Wednesday, July 25, 2012

The History of Modular Housing

Recently people have been asking me about the history of modular housing.  I am embarrassed to admit that I only know a small part of it.  I searched the Internet and found bits and pieces and some rather unflattering stuff but nothing was more than 20 years old.

I know that man has been building shelters since caveman time but systems building which includes modular housing is a 20th century thing. 


So I'm asking all my readers to help with a definitive history of every system built, from the Sears homes to the steel houses produced in the Midwest all the way through HUD, panelized, SIP, pre-fab and modular homes.

Simply email me with what you know about the industry in general but more specifically about the history of your factory. 

Include who started it, who owns it now, what type of housing you build, the highest number of floors or houses you produced and how many you produced last year (if it's not a big secret...everyone was down last year).

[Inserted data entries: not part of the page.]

DFT results

r²SCAN run on an O vacancy near the interface of amorphous SiO2 on amorphous InGaZnO4, 1.6 Å into the amorphous SiO2 from interface 1, total charge +2, reaction: H in the O vacancy + H on a nearby anion → the vacancy + H2 (remark: one path at one site in one model; an end point may not be fully relaxed; may include a change elsewhere in the stack; more than one step, with one saddle converged; not checked against measurements) finished: reverse barrier = 0.19 eV
HISS run on O₂Si-back-bonded Si dangling bond near the SiO2/Si(110) interface, 1.4 Å into the amorphous SiO2 from interface 1, total charge 0, reaction: Si• + H2O → Si-OH + H (remark: one path at one site in one model; the released atom ends up bonded, not free; an end point may not be fully relaxed; more than one step, with one saddle converged; not checked against measurements) finished: reverse barrier = 1.16 eV
HSE06-D3(BJ)//r²SCAN+rVV10 run on dimer-reconstructed Si(100)-(2×1) surface with each dimer atom capped by one Br, etch step (*Si)2(*SiBr)SiBr + Br2(g) → (*Si)2SiBr2 + *SiBr2 (Br2 breaking the Si-Si dimer bond), 1.18 nm² cell (remark: r2SCAN+rVV10 missed its lab check on barriers; a ligand bridges two atoms, which the equation doesn't show; a lower path may exist) finished: reverse barrier = 0.79 eV
RPBE//r²SCAN+rVV10 run on hydroxylated α-cristobalite SiO2(101) with 4.9 single silanols per nm², reaction O-H* + SiMe3(NC4H8) → O-SiMe3* + pyrrolidine (first ligand exchange), 1.63 nm² cell (remark: r2SCAN+rVV10 missed its lab check on barriers; a higher saddle may lie on the way; a lower path may exist; the by-product is still bonded) finished: reverse barrier (from the adsorbed products) = -0.02 eV
rev-vdW-DF2//r²SCAN+rVV10 run on fluorinated anatase TiO2(101), with 5.2 terminal F and 5.2 bridging F per nm², etch step *TiF2 + *O + HF(g) + H2O(g) → *TiF2-F + *O-H + H2O(g) (HF splitting its H-F bond over TiF2 and O, with H2O as the proton's relay), 1.16 nm² cell (remark: not checked against measurements; a higher saddle may lie on the way; the product is barely a minimum; the saddle covers only a later part of the step; the saddle covers only part of the step) finished: reverse barrier (from the adsorbed products) = 0.04 eV
HSE06-D3(BJ)//r²SCAN+rVV10 run on a-HfO2 surface, F surface density 6.7 nm⁻², etch step *HfF4 + *O + HF(g) + H2O(g) → *HfF4-F + *O-H + H2O(g) (HF splitting its H-F bond over HfF4 and O, with H2O as the proton's relay), at a site where one Hf atom starts bonded to O at 1.96, O at 2.03, O at 2.03, F at 2.16, F at 2.18, F at 2.25, F at 2.43 Å, 1.19 nm² cell (remark: not checked against measurements; a barrierless path may exist; a higher saddle may lie on the way; one patch of a glass that a learned potential made; one site of one small amorphous model; other bonds change too; the product isn't quite the equation's; the saddle covers only a later part of the step; the saddle covers only part of the step; the surface is metastable, as it has a lower form) finished: reverse barrier (from the adsorbed products) = 0.36 eV
HSE06-D3(BJ)//r²SCAN+rVV10 with a ωB97M-V cluster correction run on H-terminated Si(001)-(2×1) except at the reaction site, reaction GeH3* + H* → GeH2* + H2(g) (elimination from an adsorbed fragment; the group's H leaves with the other site's H) at the two atoms of one dimer (Ge-GeH3 and Ge-H), 2.36 nm² cell (remark: not checked against measurements; may be too high, as the path was followed without spin; the path's product lies well above the lowest) finished: reverse barrier (from the adsorbed products) = 0.20 eV, overall barrier (largest rise from any state to a later one, desorption included) = 2.41 eV
rev-vdW-DF2//r²SCAN+rVV10 run on Mo(110) with 5.4 Cl per nm² on its terrace, etch step *MoO2 + *Cl → MoO2Cl(g) (the Mo is an adatom, and takes Cl from the terrace), 1.12 nm² cell (remark: not checked against measurements; a lower path may exist; the product is barely a minimum) finished: reverse barrier (from the adsorbed products) = 0.02 eV
HISS run on V_O near the interface of amorphous HfO2 deposited on monolayer MoS2, 1.1 Å into the amorphous HfO2 from interface 1, total charge +2, reaction: H in the O vacancy + H on a nearby anion → the vacancy + H2 (remark: one path at one site in one model; may include a change elsewhere in the stack; not checked against measurements) finished: reverse barrier = 1.27 eV
LC-ωPBE run on undercoordinated Si atom with three Si neighbours near the interface of a HfO2/SiO2 stack on Si(001), 0.6 Å into the Si from interface 4, the lower (001) face of Si against SiO2, total charge 0, reaction: Si• + NH3 → Si-NH2 + H (remark: one path at one site in one model; the bonds that change differ from those named; the released atom ends up bonded, not free; the products have a lower arrangement; not checked against measurements) finished: reverse barrier = 0.60 eV, reaction energy (final less initial state) = 0.82 eV
LC-ωPBE run on Si dangling bond with mixed back-bonding (two C, one N) near nitrided-SiO2-covered 4H-SiC(11-20), 0.6 Å into the 4H-SiC from interface 2, total charge 0, reaction: Si• + H2 → Si-H + H (remark: one path at one site in one model; the end was held apart, and is no minimum; a doubtful saddle; no saddle lies above both ends; the same calculation in HSE06 missed its lab check) finished: reverse barrier = 0.00 eV
HSE06 run on a Si dangling bond (backed by three Si) near the interface of Si2N2O on Si(001), 1.0 Å into the Si from interface 2, total charge -1, reaction: Si-H + H in a bond of the channel → bare Si + H2 (remark: one path at one site in one model; the bonds that change differ from those named; the products have a lower arrangement; this method missed its lab check) finished: reverse barrier = 0.80 eV, reaction energy (final less initial state) = 1.21 eV
r²SCAN run on Si_2O≡Si dangling bond near the Si(001)/HfO2 interface, 0.6 Å into the Si from interface 2, the lower (001) face of Si against HfO2, total charge 0, reaction: Si• + NH3 → Si-NH2 + H (remark: one path at one site in one model; the bonds that change differ from those named; the released atom ends up bonded, not free; not checked against measurements) finished: reverse barrier = 0.54 eV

Send me what you know about your company's history and I'll start putting it together and hopefully with your help I will finally have the history our modular housing.  The names of everyone responding will be keep in strict confidence.

1 comment:

lavardera said...

Let me suggest a good book:
The Prefabricated Home by Colin Davies.

First I'll ask you to get past your objection to the title. The book was written well before the current fad with "PreFab" among architects. Davies is from the UK, and although the book spends a good deal of time on UK building systems, it also has a very good history of American off-site home building. Its a good read, and it will actually reinforce a lot of feelings that I am reading from you in your blog posts. It explains very convincingly how architects repeatedly miss the point with prefab, and yes, makes it very clear that many are doing the same thing again today.